EXCERPT TO READ =>
----------
The person who exercises the Option shall warrant to the Company that, at
the time of such exercise, such person is acquiring his or her Option
Shares for investment and not with a view to, or for or in connection with,
the distribution of any such Shares, and shall make such other
representations, warranties, acknowledgments, and affirmations, if any, as
the Committee may require. In such event, the person acquiring such Shares
shall be bound by the provisions of an appropriate legend which shall be
endorsed upon the certificate(s) evidencing his or her Option Shares issued
pursuant to such exercise. The Company may delay issuance of the Shares
until completion of any action or obtaining any consent that the Company
deem necessary under any applicable law (including without limitation state
securities or "blue sky" laws).
6. Conditions to Issuance of Stock Certificates. The shares of stock
deliverable upon the exercise of the Option, or any portion thereof, may be
either previously authorized but unissued shares or issued shares which
have been reacquired by the Company. Such shares shall be fully paid and
nonassessable.
7. Rights of Shareholders. The Participant shall not be, nor have any of the
rights or privileges of, a shareholder of the Company in respect of any
shares purchasable upon the exercise of any part of the Option unless and
until certificates representing such shares shall have been issued by the
Company to the Participant.
----------
WHAT THE EXERCISE ASKS =>
Using the stock option excerpt, answer these questions, one per line with matching numbers:
1. Where shall the legend be endorsed?
2. Until when may the Company delay issuance of the Shares?
3. What must have been issued to the Participant before he or she has the rights of a shareholder in respect of shares purchasable under the Option?

DATASET EXTRACT =>
----------
Simulation summary

LDA+SOC run on Al1 Ca2 Ir1 O6 in C2/m, monoclinic finished: mean density of states in a window of roughly ±0.2 eV centred on EF = 0.442 states/eV per atom, maximum site-projected spin moment = 0.000 μB
hybrid DFT (HSE06) run on Ag4 Cd1 Sc5 in P4/mmm, tetragonal finished: incompressibility = 80 GPa
hybrid DFT (HSE06) run on Gd1 Nb1 O4 in C2/c, monoclinic finished: calculated bandgap = 5.13 eV; vs lab value: band gap = 4.93 eV (monoclinic fergusonite, powder, UV-vis diffuse reflectance)
DFT (LDA) run on Ca2 Ge1 Pd2 Sn3 in Cm, monoclinic finished: mean density of states in a window of roughly ±0.2 eV centred on EF = 0.368 states/eV per atom
OFR2 run on Ca1 Ge2 Rh3 in P6/mmm, hexagonal, -1% uniaxial strain along [0001] finished: E_strained − E_unstrained = 2.050 meV/atom, uniaxial stress (tension positive) = -2.486 GPa
MACE-MPA-0 (machine-learned potential) run on Ag1 Cu1 in R-3m, rhombohedral, +1.5% uniaxial strain along [0001] finished: E_strained − E_unstrained = 1.349 meV/atom, uniaxial stress (tension positive) = 1.886 GPa
PET-OMat-S (machine-learned potential) run on Ag1 Al1 K1 S4 Tl1 in I-4, tetragonal finished: lowest optical phonon frequency at Γ (imaginary shown as negative) = 40.96 cm⁻¹
hybrid DFT (HSE06) run on monoclinic WP₂ finished: calculated bandgap = 0.00 eV; vs lab value: WP2 (Cmc21): band gap = 0 eV (a metal, no gap)
PET-OMAD-S (machine-learned potential) run on double perovskite Sr₂AlTaO₆ in Fm-3m, cubic, +0.5% biaxial strain in the (110) plane finished: cell volume per atom = 11.8 Å^3/atom
hybrid DFT (HSE06) run on As3 Mn1 Ni4 Y2 in P-4m2, tetragonal (remark: doubtful: it includes the strain energy of another functional's geometry) finished: E_form = -0.85 eV per atom
DFT (LDA) run on Mg6 Mo1 in Fm-3m, cubic (remark: without LO-TO splitting) finished: highest-frequency Γ mode without LO–TO splitting = 382 cm⁻¹
RPA@PBEsol run on B1 Co6 Ti2 in Fm-3m, cubic (remark: doubtful: it includes the strain energy of another functional's geometry) finished: E_form = -0.28 eV per atom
----------
RESULT FOR THIS TASK =>
1. Upon the certificate(s) evidencing the person's Option Shares issued pursuant to the exercise.
2. Until completion of any action or obtaining any consent that the Company deems necessary under any applicable law, including without limitation state securities or "blue sky" laws.
3. Certificates representing such shares, issued by the Company.